[Exercise instructions]:
Look through the patch email on limiting GGTT size and give short answers to these:
(a) About how much address space does the change at the top waste?
(b) What value is GUC_GGTT_TOP defined as?
(c) According to the updated in-code comment, which offsets can't the GuC access on the bottom end?

[Source text]:
——

[Intel-xe] [PATCH] drm/xe: limit GGTT size to GUC_GGTT_TOP

Thu Jun 15 16:35:55 UTC 2023

On 6/15/2023 1:55 AM, Matthew Auld wrote:
> On Thu, 15 Jun 2023 at 01:25, Daniele Ceraolo Spurio
> <daniele.ceraolospurio at intel.com> wrote:
>> The GuC can't access addresses above GUC_GGTT_TOP, so any GuC-accessible
>> objects can't be mapped above that offset. Instead of checking each
>> object to see if GuC may access it or not before mapping it, we just
>> limit the GGTT size to GUC_GGTT_TOP. This wastes a bit of address space
>> (about ~18 MBs, which is in addition to what already removed at the bottom
>> of the GGTT), but it is a good tradeoff to keep the code simple.
>>
>> The in-code comment has also been updated to explain the limitation.
>>
>> Signed-off-by: Daniele Ceraolo Spurio <daniele.ceraolospurio at intel.com>
>> ---
>>   drivers/gpu/drm/xe/xe_ggtt.c | 24 ++++++++++++++++++------
>>   1 file changed, 18 insertions(+), 6 deletions(-)
>>
>> diff --git a/drivers/gpu/drm/xe/xe_ggtt.c b/drivers/gpu/drm/xe/xe_ggtt.c
>> index bae9f66a33cb..7588fbc2f278 100644
>> --- a/drivers/gpu/drm/xe/xe_ggtt.c
>> +++ b/drivers/gpu/drm/xe/xe_ggtt.c
>> @@ -24,6 +24,9 @@
>>   #define MTL_GGTT_PTE_PAT0      BIT_ULL(52)
>>   #define MTL_GGTT_PTE_PAT1      BIT_ULL(53)
>>
>> +/* GuC addresses above GUC_GGTT_TOP also don't map through the GTT */
>> +#define GUC_GGTT_TOP   0xFEE00000
>> +
>>   u64 xe_ggtt_pte_encode(struct xe_bo *bo, u64 bo_offset)
>>   {
>>          struct xe_device *xe = xe_bo_device(bo);
>> @@ -111,12 +114,18 @@ int xe_ggtt_init_noalloc(struct xe_ggtt *ggtt)
>>          /*
>>           * 8B per entry, each points to a 4KB page.
>>           *
>> -        * The GuC owns the WOPCM space, thus we can't allocate GGTT address in
>> -        * this area. Even though we likely configure the WOPCM to less than the
>> -        * maximum value, to simplify the driver load (no need to fetch HuC +
>> -        * GuC firmwares and determine there sizes before initializing the GGTT)
>> -        * just start the GGTT allocation above the max WOPCM size. This might
>> -        * waste space in the GGTT (WOPCM is 2MB on modern platforms) but we can
>> +        * The GuC address space is limited on both ends of the GGTT, because
>> +        * the GuC shim HW redirects accesses to those addresses to other HW
>> +        * areas instead of going through the GGTT. On the bottom end, the GuC
>> +        * can't access offsets below the WOPCM size, while on the top side the
>> +        * limit is fixed at GUC_GGTT_TOP. To keep things simple, instead of
>> +        * checking each object to see if they are accessed by GuC or not, we
>> +        * just exclude those areas from the allocator. Additionally, to
>> +        * simplify the driver load, we use the maximum WOPCM size in this logic
>> +        * instead of the programmed one, so we don't need to wait until the
>> +        * actual size to be programmed is determined (which requires FW fetch)

——

[Data shown]:

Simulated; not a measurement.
{"formula": "Er2Ni2In", "space_group": "Cmmm", "property": "surface energy and work function", "of": {"face": "(0 0 1)", "termination": "half a plane of Er, with Ni2In at 1.80 Å beneath it as cut"}, "method": {"name": "r²SCAN on a slab", "program": "our DFT code", "known_error": "In our r²SCAN tests, work functions were 0.2 eV too low on average and up to 0.7 (37 faces of 16 crystals), and five elements' mean surface energies within 21% of measurement; compounds' are untested."}, "notes": ["The slab has no spin, so any moment that Ni would take up at the face is left out.", "The surface stress is rough: in our test on one face of a metal, it went from 0.8 to 1.9 N/m with the mesh and the thickness.", "The cut leaves half of one plane on each side, and a face that ends in a whole plane can have very different values.", "The cut breaks 22.1 Er–Ni (2.77 to 2.90 Å), 14.7 Er–In (3.29 Å), 7.4 Er–Er (3.60 Å) and 3.7 In–In (3.60 Å) bonds per nm², for the two new faces together.", "The slab is bare and stoichiometric. A learned potential (PET-OMat) chose its cut and starting positions, from which r²SCAN relaxed it. A reconstruction may have been missed, and no other thickness was tried.", "The remaining notes are on the crystal's structure and ground state.", "Er is calculated as trivalent, with its 4f electrons held in the core, so their moment and levels are left out. Its PAW file is pslibrary's, regenerated with an added f projector that was set by agreement with VASP."], "values": {"surface_energy_J_per_m2": 1.61, "work_function_eV": 3.15, "tensile_surface_stress_averaged_over_directions_N_per_m": 1.1, "outer_atoms_move_out_from_slab_middle_A": {"Er": -0.19}}, "structure": {"cell": {"a": 3.859, "b": 14.092, "c": 3.597}, "sites": [["Er", "4i", 0, 0.139, 0], ["Ni", "4j", 0, 0.3008, 0.5], ["In", "2c", 0.5, 0, 0.5]], "relaxed_in": "r²SCAN", "starting_structure": "a calculated one from the Materials Project", "slab": {"atoms": 40, "thickness_A": 14.4, "surface_cell": {"a": 3.86, "b": 14.09, "gamma": 90.0}}}, "ground_state": {"method": "r²SCAN", "program": "our DFT code", "energy_above_hull_meV_per_atom": 0, "magnetic_order_without_4f_moments": "none"}, "notes_on_the_results": {"notes": ["Another cut of this face gives 1.56 J/m², as the mean of its two sides."]}, "run_times": {"this_property": ["The learned potential PET-OMat, first guess at the structure, which DFT may not use (5 atoms): 8 s on 4 vCPUs (AMD EPYC).", "The learned potential PET-OMat, screening and relaxations of candidate slabs, 3 runs (at most 112 atoms): from 26 s (1 face) to 87 s (12 faces) on 16 vCPUs, summing to 2.7 min.", "Our DFT code, r²SCAN relaxation in a fixed cell, 4 runs (cell with vacuum): from 28 s (20 atoms, 50 k-points, 4 steps) to 67 s (40 atoms, 30 k-points, 5 steps) on 16 vCPUs, summing to 3.1 min.", "Our DFT code, r²SCAN single point, 4 runs: from 64 s (5 atoms, 2,128 k-points) to 1.7 min (10 atoms, 224 k-points, cell with vacuum) on 4 vCPUs (Intel Xeon), summing to 5.0 min.", "Our DFT code, r²SCAN single point, 4 runs: from 26 s (10 atoms, 1,064 k-points) to 54 s (40 atoms, 56 k-points, cell with vacuum) on 16 vCPUs, summing to 2.7 min.", "Together these used 2.6 vCPU-hours.", "These runs were for 4 cuts of its faces together."]}}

——

[Result of the exercise]:
(a) About 18 MBs
(b) 0xFEE00000
(c) Offsets below the WOPCM size